Try it:
According to the page on Maximum Product Subarray, with what value do the arrays dpMax and dpMin both start?

Text passage:
Content starts
152. Maximum Product Subarray
Array, DP, Review ·Problem Statement
link: https://leetcode.com/problems/maximum-product-subarray/ https://leetcode.cn/problems/maximum-product-subarray/
Given an integer array nums, find a subarray that has the largest product, and return the product.
The test cases are generated so that the answer will fit in a 32-bit integer.
Example:
Input: nums = [2,3,-2,4]
Output: 6
Input: nums = [-2,0,-1]
Output: 0
Solution Approach
The solution capitalizes on the properties of multiplication and tracks both the maximum and minimum products ending at the current position, as the minimum product can turn into maximum when multiplied by a negative number.
Algorithm
- Initialize two arrays, dpMax and dpMin, to keep track of the maximum and minimum product subarrays ending at position i. Start both arrays with the first element of nums.
- Iterate through nums starting from the second element. For each i, update dpMax[i] as the maximum of (dpMax[i - 1] * nums[i], dpMin[i - 1] * nums[i], nums[i]) and similarly, update dpMin[i] considering the potential negative multiplication scenarios.
- Keep track of the global maximum during iteration, which is our result.
Implement
class Solution:
def maxProduct(self, nums: List[int]) -> int:
n = len(nums)
if n == 1:
return nums[0]
dpMax = [0] * n
dpMax[0] = nums[0]
dpMin = [0] * n
dpMin[0] = nums[0]
res = nums[0]
for i in range(1, n):
dpMax[i] = max(max(dpMax[i - 1] * nums[i], dpMin[i - 1] * nums[i]), nums[i])
dpMin[i] = min(min(dpMax[i - 1] * nums[i], dpMin[i - 1] * nums[i]), nums[i])
res = max(dpMax[i], res)
return res
Content ends
Dataset content:
Content starts
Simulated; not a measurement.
{"formula": "LaPd2Al10", "space_group": "Fmmm", "property": "electric field gradients and quadrupole couplings", "method": {"name": "r²SCAN", "program": "our DFT code", "known_error": "In our tests on 74 crystals, 83 quadrupole couplings of various elements lay typically 10% from the measured ones, and within 25% four times in five, though small ones can be far off."}, "notes": ["The gradients are for atoms at rest. Vzz is the tensor's principal value of largest size. A coupling is the size of eQVzz/h, for the isotope's tabulated quadrupole moment Q (Stone, IAEA, INDC(NDS)-0833, 2021). A site's number counts its element's sites in the structure's order.", "The gradient at Pd is what is left of large parts that cancel. In our repeats of gradients over 0.3 × 10²¹ V/m² that passed our other checks, our DFT code's and VASP's sizes differed by over a quarter at 3 of 36 sites of Pd and 12 of 55 of Pt."], "caution": "Some of these results are doubtful; see the notes after them.", "structure": {"cell": {"a": 5.421, "b": 12.528, "c": 13.118}, "sites": [["La", "4a", 0, 0, 0], ["Pd", "8d", 0.25, 0, 0.25], ["Al", "8e", 0.25, 0.25, 0], ["Al", "16m", 0, 0.1095, 0.384], ["Al", "16m", 0, 0.1726, 0.1798]], "relaxed_in": "r²SCAN", "starting_structure": "a calculated one from the Alexandria database"}, "values": {"sites": {"La": {"Vzz_1e21_V_per_m2": -4.29, "asymmetry": 0.24, "isotope": "139La", "quadrupole_coupling_size_MHz": 21.4, "highest_NQR_line_MHz": 4.55}, "Pd": {"Vzz_1e21_V_per_m2": -7.17, "asymmetry": 0.1, "isotope": "105Pd", "quadrupole_coupling_size_MHz": 114, "highest_NQR_line_MHz": 34.3}, "Al1": {"Vzz_1e21_V_per_m2": -1.1, "asymmetry": 0.54, "Vzz_axis": "at 43° to its shortest bond (to Al)", "isotope": "27Al", "quadrupole_coupling_size_MHz": 3.92, "highest_NQR_line_MHz": 1.12}, "Al2": {"Vzz_1e21_V_per_m2": 1.59, "asymmetry": 0.53, "Vzz_axis": "at 79° to its shortest bond (to Pd)", "isotope": "27Al", "quadrupole_coupling_size_MHz": 5.63, "highest_NQR_line_MHz": 1.61}, "Al3": {"Vzz_1e21_V_per_m2": 1.86, "asymmetry": 0.89, "Vzz_axis": "along a", "isotope": "27Al", "quadrupole_coupling_size_MHz": 6.59, "highest_NQR_line_MHz": 1.78}}}, "ground_state": {"method": "r²SCAN", "program": "our DFT code", "energy_above_hull_meV_per_atom": 60, "magnetic_order": "none"}, "notes_on_the_results": {"notes": ["By Löwdin's projections, Al1's p orbital along the axis of Vzz holds 0.76 electrons, and the two across it 0.69 each on average; Al2's p orbital along the axis of Vzz holds 0.67 electrons, and the two across it 0.75 each on average; Al3's p orbital along the axis of Vzz holds 0.63 electrons, and the two across it 0.73 each on average. These counts move charge from anions to cations, so they compare only between sites with like neighbours, and to about 0.03 electron. In our tests an imbalance of under 0.2 electron followed the gradient poorly.", "At La and Pd, a coarser mesh of k-points may change the gradient by up to a quarter, or by 0.04 × 10²¹ V/m² where it is small.", "Where the asymmetry is near 1, Vzz's sign and axis say little."]}, "run_times": {"this_property": ["Our DFT code, r²SCAN single point with electric field gradients, 2 runs (13 atoms): 8 s (384 k-points) and 10 s (864 k-points) on 16 vCPUs (AMD EPYC).", "Our DFT code, r²SCAN single point (13 atoms, 384 k-points): 11 s on 16 vCPUs (AMD EPYC).", "Together these used 7.7 vCPU-minutes."]}}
Content ends
Result below:
The first element of nums.